“‘It is well-known that language is a mirror of the intellect’: On Leibniz’ Monadological Conception of Language”.
Abstract
“It is well-known that language is a mirror of the intellect”:
On Leibniz’ Monadological Conception of Language
Leibniz’ interest in language is characterized by a tension. Anticipating many strands of later formal logic, on the one hand, he is centrally involved in the rationalist project of a universal language that would replace historically developed languages in all their ambivalences and inconsistencies by the mathematical formalism of a characteristica universalis (so that, as Leibniz concisely puts, humanity once would reach a stage at which problems of linguistic misunderstanding could be solved by a method of calculation). On the other hand, however, Leibniz emphasizes the both philosophical and political importance of national languages – and he is equally engaged, as one of the first German philosophers, in fostering the study of their complex history, their origins, and their etymologies. Whilst these two aspects, at first sight, seem to be at odds with each other, in Leibniz’ complex systematic conception they rather are internally connected. Accordingly, as a famous passage has it, Leibniz understands language not as an obstacle to rationality but as “a mirror of the intellect.” Instead of putting forward the conception of an abstract rationalism, Leibniz understands languages, insofar, as an irreducible and constitutive medium, as, in his terminology, an “expression” of rational thinking and the systematic unity of its logical rules.

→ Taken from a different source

First-principles data

Q: What does HSE give for interstitial Au in 2H-WSe2 [P63/mmc]?
A: The minimum Au–Se interatomic distance in charge state +1 is 2.32 Å, the minimum Au–Se interatomic distance in charge state 0 is 2.64 Å and the minimum Au–Se interatomic distance in charge state -1 is 2.64 Å.

Q: What does r²SCAN give for Au on Zn's site in zinc-blende ZnSe [F-43m]?
A: The minimum Au–Se interatomic distance in charge state 0 is 2.53 Å, the gold displacement from the lattice site in the 0 charge state is 0.11 Å, the minimum Au–Se interatomic distance in charge state -1 is 2.49 Å and the gold displacement from the lattice site in the -1 charge state is 0.38 Å.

The present contribution aims (i) to clarify this connection by focusing on the monadological structure of Leibniz’ systematic conception (as published in his Monadologie). Monads, for Leibniz, are “living mirrors” of the entire universe that, as such, are constitutively determined by their worldly perspectives and the specific and concrete forms they have as being situated in the world. Instead of excluding each other, rationality and sensibility, for Leibniz, insofar, rather belong intrinsically together. Apart from overcoming the problem of dualism with which Cartesianism as the dominant paradigm of rationalism before Leibniz (by which one of Leibniz’ most popular students, Christian Wolff, is still influenced in his early Disquisitio philosophica de loquela) is confronted (as well as, later on, Kantianism), this systematic conception turns out to be a very original position of a philosophy of language, which, not least, lays the ground for later speculative strands of thinking about language in Post-Kantian German Idealism (– the term ‘speculative,’ following Leibniz, hereby precisely refers to the constitutively linguistic metaphor of ‘mirror’). Of particular interest (ii) are also the political-moral implications of this systematic conception: As well as rationality, within this model, has to express itself in language, language cannot be reduced to a merely historical or national particularity. As, in Leibniz, the per se irreducible plurality of languages goes systematically together with universality and, therefore, the possibility of universal communication and the constitution of a supra-national unity, this conception avoids the deadlock of a nationalistic understanding of language (with which later romantic and historicist conceptions, such as in Herder or in Arndt, indeed, are confronted). Rationality has to express and manifest, to embody itself in language. But instead of being caught in language and its Volksgeist, thinking rather necessitates its ongoing translation and interpretative transformation in new and other languages, hereby constituting a more and more complex, interconnected universalising texture.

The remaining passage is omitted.